ABOUT THIS EXERCISE
In the entries below, some lines hold the string "remark"; please say how many, giving the number and nothing else.

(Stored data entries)
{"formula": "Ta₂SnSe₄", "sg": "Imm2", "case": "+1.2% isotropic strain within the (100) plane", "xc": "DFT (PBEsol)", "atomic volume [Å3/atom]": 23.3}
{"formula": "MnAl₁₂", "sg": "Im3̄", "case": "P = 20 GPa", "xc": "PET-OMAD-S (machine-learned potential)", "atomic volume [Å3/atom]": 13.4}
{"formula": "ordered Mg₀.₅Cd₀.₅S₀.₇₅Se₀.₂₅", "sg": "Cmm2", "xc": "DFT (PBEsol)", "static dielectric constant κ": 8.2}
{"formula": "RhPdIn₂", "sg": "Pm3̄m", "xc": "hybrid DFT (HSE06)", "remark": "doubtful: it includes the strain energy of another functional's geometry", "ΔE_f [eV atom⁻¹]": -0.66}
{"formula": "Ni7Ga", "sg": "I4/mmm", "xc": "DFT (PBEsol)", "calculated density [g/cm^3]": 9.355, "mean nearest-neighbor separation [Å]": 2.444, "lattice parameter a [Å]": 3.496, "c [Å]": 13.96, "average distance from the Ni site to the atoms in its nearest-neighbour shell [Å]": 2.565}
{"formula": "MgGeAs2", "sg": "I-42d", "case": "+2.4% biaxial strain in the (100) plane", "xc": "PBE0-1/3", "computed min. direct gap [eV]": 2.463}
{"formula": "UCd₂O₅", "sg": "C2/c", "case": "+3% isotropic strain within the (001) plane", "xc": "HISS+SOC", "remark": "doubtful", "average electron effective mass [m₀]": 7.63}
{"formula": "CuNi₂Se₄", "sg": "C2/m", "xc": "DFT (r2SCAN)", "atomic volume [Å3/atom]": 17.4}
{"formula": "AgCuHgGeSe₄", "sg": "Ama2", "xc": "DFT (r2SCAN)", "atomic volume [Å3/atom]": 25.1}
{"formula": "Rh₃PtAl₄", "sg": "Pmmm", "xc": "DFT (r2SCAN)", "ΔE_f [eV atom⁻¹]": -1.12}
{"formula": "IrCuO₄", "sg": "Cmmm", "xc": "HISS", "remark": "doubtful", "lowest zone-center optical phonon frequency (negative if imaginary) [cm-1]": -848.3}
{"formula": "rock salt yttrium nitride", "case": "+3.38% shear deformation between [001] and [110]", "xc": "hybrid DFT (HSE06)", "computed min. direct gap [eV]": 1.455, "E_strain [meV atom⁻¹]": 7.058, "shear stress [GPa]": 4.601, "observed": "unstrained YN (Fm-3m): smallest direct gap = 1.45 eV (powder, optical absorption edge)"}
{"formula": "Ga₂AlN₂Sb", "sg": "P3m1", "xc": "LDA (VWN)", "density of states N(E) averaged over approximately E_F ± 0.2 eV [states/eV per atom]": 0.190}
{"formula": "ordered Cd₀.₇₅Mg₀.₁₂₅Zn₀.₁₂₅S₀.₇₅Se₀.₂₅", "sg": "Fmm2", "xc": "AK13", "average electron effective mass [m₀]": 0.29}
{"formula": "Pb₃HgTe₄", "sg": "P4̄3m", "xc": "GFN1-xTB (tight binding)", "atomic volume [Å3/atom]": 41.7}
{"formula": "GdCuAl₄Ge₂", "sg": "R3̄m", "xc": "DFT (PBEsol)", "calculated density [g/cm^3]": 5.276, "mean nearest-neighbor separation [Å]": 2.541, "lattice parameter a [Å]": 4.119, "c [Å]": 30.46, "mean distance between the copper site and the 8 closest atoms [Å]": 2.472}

--

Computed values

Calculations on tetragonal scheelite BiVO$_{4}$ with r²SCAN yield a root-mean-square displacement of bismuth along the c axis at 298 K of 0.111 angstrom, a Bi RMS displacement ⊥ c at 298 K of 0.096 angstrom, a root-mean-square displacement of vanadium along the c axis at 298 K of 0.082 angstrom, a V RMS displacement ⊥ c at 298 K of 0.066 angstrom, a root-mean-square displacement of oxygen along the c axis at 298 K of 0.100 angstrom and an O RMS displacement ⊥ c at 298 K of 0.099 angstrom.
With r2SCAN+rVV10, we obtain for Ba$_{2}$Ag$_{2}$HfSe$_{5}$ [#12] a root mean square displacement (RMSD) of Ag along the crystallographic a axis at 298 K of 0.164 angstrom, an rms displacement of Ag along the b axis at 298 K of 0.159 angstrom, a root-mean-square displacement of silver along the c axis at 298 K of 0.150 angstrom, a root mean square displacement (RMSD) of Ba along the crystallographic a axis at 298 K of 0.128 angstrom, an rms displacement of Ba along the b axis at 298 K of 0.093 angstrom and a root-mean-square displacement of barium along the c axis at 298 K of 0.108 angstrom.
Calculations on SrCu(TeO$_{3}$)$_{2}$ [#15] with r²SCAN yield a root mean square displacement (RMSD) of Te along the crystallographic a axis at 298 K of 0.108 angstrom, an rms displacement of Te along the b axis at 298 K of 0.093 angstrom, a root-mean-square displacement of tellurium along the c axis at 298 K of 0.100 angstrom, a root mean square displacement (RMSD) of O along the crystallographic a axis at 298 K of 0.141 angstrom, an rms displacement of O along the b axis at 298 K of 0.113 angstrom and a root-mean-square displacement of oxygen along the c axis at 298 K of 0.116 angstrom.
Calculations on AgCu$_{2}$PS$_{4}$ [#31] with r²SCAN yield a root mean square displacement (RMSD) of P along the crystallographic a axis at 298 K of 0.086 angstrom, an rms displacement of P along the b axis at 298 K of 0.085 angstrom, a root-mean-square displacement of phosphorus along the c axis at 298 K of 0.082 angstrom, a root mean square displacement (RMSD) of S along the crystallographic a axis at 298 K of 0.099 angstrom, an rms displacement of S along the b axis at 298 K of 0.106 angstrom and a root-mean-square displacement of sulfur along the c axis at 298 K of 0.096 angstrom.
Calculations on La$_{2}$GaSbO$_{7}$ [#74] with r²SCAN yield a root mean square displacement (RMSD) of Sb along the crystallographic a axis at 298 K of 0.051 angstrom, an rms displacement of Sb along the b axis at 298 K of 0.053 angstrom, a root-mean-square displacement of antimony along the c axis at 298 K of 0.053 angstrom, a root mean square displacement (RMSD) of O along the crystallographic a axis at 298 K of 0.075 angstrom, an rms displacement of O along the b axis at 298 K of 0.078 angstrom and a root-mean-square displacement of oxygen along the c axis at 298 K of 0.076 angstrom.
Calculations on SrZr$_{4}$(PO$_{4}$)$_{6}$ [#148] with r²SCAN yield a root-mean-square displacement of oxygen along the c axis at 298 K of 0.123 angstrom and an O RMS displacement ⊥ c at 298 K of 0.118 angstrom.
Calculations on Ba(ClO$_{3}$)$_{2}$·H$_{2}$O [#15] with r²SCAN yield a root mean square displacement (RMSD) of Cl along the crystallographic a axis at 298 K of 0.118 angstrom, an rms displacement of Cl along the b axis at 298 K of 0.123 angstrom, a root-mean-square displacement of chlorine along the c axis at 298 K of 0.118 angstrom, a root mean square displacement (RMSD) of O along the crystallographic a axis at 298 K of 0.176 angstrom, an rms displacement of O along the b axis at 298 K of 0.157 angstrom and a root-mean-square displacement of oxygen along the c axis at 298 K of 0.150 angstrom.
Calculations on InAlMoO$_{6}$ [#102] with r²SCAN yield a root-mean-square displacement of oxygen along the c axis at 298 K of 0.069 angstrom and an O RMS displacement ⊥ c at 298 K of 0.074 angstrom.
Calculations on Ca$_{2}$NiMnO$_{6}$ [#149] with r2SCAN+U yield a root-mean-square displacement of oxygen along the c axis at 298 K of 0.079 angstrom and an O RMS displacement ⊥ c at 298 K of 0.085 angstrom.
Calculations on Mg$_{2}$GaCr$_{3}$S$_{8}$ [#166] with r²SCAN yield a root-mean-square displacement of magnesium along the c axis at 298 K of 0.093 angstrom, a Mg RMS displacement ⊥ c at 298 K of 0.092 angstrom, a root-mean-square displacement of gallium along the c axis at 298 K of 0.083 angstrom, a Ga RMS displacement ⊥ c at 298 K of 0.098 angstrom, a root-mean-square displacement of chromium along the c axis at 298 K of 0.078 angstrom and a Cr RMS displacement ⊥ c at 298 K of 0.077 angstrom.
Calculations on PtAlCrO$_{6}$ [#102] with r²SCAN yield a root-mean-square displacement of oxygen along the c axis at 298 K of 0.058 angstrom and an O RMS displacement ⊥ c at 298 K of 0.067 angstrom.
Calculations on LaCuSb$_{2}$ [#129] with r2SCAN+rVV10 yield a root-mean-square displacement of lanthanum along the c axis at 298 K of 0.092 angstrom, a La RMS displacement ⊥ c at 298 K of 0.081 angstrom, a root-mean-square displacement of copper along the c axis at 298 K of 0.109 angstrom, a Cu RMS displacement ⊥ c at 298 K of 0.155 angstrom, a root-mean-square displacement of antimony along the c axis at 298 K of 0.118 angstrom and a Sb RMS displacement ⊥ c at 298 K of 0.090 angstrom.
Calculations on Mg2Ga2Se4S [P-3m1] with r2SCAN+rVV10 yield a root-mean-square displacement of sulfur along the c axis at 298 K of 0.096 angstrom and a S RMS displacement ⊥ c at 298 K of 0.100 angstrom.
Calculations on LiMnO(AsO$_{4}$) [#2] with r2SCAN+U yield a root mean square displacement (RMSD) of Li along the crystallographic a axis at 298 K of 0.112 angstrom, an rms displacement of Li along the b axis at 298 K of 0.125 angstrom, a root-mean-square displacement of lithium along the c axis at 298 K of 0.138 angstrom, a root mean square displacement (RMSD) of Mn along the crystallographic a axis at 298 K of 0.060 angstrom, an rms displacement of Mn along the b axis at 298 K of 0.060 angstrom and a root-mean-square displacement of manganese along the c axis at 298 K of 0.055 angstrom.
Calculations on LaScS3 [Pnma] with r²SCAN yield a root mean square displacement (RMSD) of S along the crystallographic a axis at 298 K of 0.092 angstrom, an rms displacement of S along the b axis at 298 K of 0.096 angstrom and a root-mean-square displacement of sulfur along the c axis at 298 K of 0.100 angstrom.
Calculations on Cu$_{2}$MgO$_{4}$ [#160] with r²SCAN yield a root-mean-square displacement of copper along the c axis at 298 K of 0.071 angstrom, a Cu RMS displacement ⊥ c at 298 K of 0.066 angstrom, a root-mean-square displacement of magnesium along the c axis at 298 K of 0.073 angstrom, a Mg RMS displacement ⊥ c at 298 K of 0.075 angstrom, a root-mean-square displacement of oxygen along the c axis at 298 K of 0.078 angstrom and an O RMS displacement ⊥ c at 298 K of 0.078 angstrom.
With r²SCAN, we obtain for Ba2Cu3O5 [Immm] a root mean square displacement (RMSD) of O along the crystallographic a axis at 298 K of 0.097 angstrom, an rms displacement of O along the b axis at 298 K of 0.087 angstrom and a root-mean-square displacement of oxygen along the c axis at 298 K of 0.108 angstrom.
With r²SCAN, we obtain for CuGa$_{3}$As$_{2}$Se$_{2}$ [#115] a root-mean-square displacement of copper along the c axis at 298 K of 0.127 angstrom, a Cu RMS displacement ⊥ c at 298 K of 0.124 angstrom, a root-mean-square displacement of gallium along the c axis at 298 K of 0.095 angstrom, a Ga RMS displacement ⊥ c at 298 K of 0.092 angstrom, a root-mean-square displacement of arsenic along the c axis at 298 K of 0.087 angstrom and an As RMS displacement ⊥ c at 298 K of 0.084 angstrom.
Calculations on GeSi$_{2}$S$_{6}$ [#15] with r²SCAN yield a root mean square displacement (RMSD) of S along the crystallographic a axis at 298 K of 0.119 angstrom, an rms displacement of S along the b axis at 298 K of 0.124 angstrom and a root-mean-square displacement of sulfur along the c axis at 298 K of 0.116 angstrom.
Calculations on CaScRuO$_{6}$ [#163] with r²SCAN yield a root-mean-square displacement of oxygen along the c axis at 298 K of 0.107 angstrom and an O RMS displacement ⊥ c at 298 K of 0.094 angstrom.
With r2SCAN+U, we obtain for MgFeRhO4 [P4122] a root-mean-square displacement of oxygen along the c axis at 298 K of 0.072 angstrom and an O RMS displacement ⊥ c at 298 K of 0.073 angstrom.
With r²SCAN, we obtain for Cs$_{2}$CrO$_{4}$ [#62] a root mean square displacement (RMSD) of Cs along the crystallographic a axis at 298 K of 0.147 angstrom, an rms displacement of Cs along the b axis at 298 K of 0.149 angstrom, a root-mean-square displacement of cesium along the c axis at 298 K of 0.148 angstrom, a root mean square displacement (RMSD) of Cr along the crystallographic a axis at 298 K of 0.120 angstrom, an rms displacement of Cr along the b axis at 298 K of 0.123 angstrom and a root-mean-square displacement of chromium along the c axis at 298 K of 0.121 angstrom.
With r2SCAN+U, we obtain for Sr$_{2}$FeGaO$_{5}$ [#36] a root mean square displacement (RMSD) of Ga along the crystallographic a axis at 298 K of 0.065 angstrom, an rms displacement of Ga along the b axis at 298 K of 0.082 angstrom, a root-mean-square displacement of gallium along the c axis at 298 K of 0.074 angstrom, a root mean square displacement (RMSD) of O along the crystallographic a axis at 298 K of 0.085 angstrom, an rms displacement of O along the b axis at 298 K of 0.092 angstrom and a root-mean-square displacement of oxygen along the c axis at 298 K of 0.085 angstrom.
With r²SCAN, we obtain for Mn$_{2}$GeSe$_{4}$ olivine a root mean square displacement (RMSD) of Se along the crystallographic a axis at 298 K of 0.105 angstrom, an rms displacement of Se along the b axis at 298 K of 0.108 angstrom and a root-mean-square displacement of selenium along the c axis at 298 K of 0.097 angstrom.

RESULT OF THE TASK
3